▶ [YOUR ASSIGNMENT]:
Using the text about a busy Monday and a house in Windermere, answer the following:
(a) Which project's arrival is expected to make Morecambe expensive in a few years?
(b) At what time did the narrator wake up?
(c) What was the credit card balance that had to be paid that day?

▶ [TEXT EXCERPT]:
--------------------------------------------------

I have been a very busy bear today.

I say bear rather than bee because I have not been anywhere near as busy as a bee, unless you perhaps count the boy bees, which basically hang about doing absolutely nothing for most of their lives, apart from eating their heads off  and wondering how long until they get laid.

I have been busy as a bear, probably a wintery sort of bear, the sort that has just crawled out of hibernation, yawned and stretched a bit, and then noticed that its hole was a bit smelly and hairy and full of general winter dung.

After that probably it went for a walk and wondered about just finding another hole.

I do not want another hole. I like the hole that I have got, actually. I know this because we went to Morecambe a couple of weeks ago, for the interview for the funeral place, about which, incidentally, I still haven’t heard anything and so am assuming that Unfortunately On This Occasion You Have Been Unsuccessful. Anyway, we went down there and on the way back discussed what we would do if I got the job, and whether we would consider selling our tall thin Windermere house and buying something in Morecambe.

Morecambe is going to be an expensive sort of place in a few years, because of the Eden Project coming. It is as cheap as Poundshop bubble bath at the moment, and if I had any money at all I would jolly well be buying a house there, take note if you have got any spare cash.

Anyway, we talked and talked about it, and looked at houses, although only the ones out of the car window as we passed, and eventually we decided that really we like it very much where we are. We would be able to sell our house for a very, very, very lot of money, because of it being right in the middle of a tourist honey-trap, and then we wouldn’t have a mortgage, and if we liked we could buy something with a field and an apple tree and keep a horse and grow apricots on a sunny south-facing wall.

I like this idea very much, although, it turned out, not enough for me really to want to sell our house. When I came home and imagined getting up somewhere else every morning, and not knowing the postman and the other taxi drivers, and the bloke who walks down the back and remembers when the builders’ yard was a boxing club, I felt sad.

Hence I did not want to find another hole, and had to set about cleaning this one, it being Monday, of course.

As it happened by a peculiar chance of fate I had woken up early, at half past eight, which is practically having middle-of-the-night insomnia for me, the sort where you get up and drink hot chocolate with brandy in it and eat bananas and read your book for half an hour in the hope that it will distract you from thinking about your credit card bill.

I did not drink hot chocolate with brandy, and was not worrying about the credit card bill in any case, at least not until Mark rang me later on and said that he had had a threat from them because our balance was £13.40 and we had got to pay it today Or Else, so I did that in a bit of a hurry.

Instead I got up and went for an early, sprightly walk over the fells. It is nice to do this when there is a fresh breeze and the sun is shining, although it is not very warm today, so you will be relieved to hear that I have kept my thermal vest on after all.

After that I cleaned everything. I even cleaned my taxi, which has become surprisingly grubby in the very short interval since last I cleaned it. I squirted it with the lovely perfume and left it as a surprise for me when I came to work this evening.

After that I wrote my story.

I am really getting near the end now. Really really.

--------------------------------------------------

▶ [PROVIDED MATERIAL]:
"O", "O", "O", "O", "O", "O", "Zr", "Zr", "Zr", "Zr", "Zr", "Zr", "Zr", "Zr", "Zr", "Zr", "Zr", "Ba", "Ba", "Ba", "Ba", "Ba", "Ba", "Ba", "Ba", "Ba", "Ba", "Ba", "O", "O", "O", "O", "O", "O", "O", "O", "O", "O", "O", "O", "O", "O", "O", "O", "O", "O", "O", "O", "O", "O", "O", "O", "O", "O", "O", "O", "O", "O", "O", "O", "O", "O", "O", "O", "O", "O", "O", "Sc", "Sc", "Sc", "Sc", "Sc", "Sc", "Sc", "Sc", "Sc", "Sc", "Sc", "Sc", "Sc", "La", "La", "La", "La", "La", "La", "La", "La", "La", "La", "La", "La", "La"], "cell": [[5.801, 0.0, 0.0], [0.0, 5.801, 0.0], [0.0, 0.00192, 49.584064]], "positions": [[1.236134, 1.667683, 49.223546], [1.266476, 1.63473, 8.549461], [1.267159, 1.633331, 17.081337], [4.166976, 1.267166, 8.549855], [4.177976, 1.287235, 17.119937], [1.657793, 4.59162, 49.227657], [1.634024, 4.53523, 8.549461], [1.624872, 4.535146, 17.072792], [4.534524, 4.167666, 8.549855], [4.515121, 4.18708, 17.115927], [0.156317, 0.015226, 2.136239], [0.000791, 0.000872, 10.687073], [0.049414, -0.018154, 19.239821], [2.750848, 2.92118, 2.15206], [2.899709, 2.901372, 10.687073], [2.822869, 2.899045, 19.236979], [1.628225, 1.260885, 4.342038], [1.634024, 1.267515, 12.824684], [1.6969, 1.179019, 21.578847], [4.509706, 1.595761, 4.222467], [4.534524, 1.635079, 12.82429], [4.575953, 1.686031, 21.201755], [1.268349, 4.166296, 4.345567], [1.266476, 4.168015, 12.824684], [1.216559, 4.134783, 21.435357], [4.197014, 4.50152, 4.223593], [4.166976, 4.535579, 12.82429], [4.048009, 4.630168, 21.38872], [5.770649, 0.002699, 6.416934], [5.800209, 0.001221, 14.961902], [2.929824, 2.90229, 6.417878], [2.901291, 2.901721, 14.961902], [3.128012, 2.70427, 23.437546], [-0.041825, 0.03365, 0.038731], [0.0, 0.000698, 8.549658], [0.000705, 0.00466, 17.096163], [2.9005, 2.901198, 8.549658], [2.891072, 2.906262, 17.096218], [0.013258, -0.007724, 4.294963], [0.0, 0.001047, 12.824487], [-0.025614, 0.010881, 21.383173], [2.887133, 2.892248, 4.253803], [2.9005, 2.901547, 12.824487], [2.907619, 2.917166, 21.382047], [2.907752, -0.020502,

--------------------------------------------------

▶ [TASK ANSWER]:
(a) The Eden Project.
(b) Half past eight.
(c) £13.40.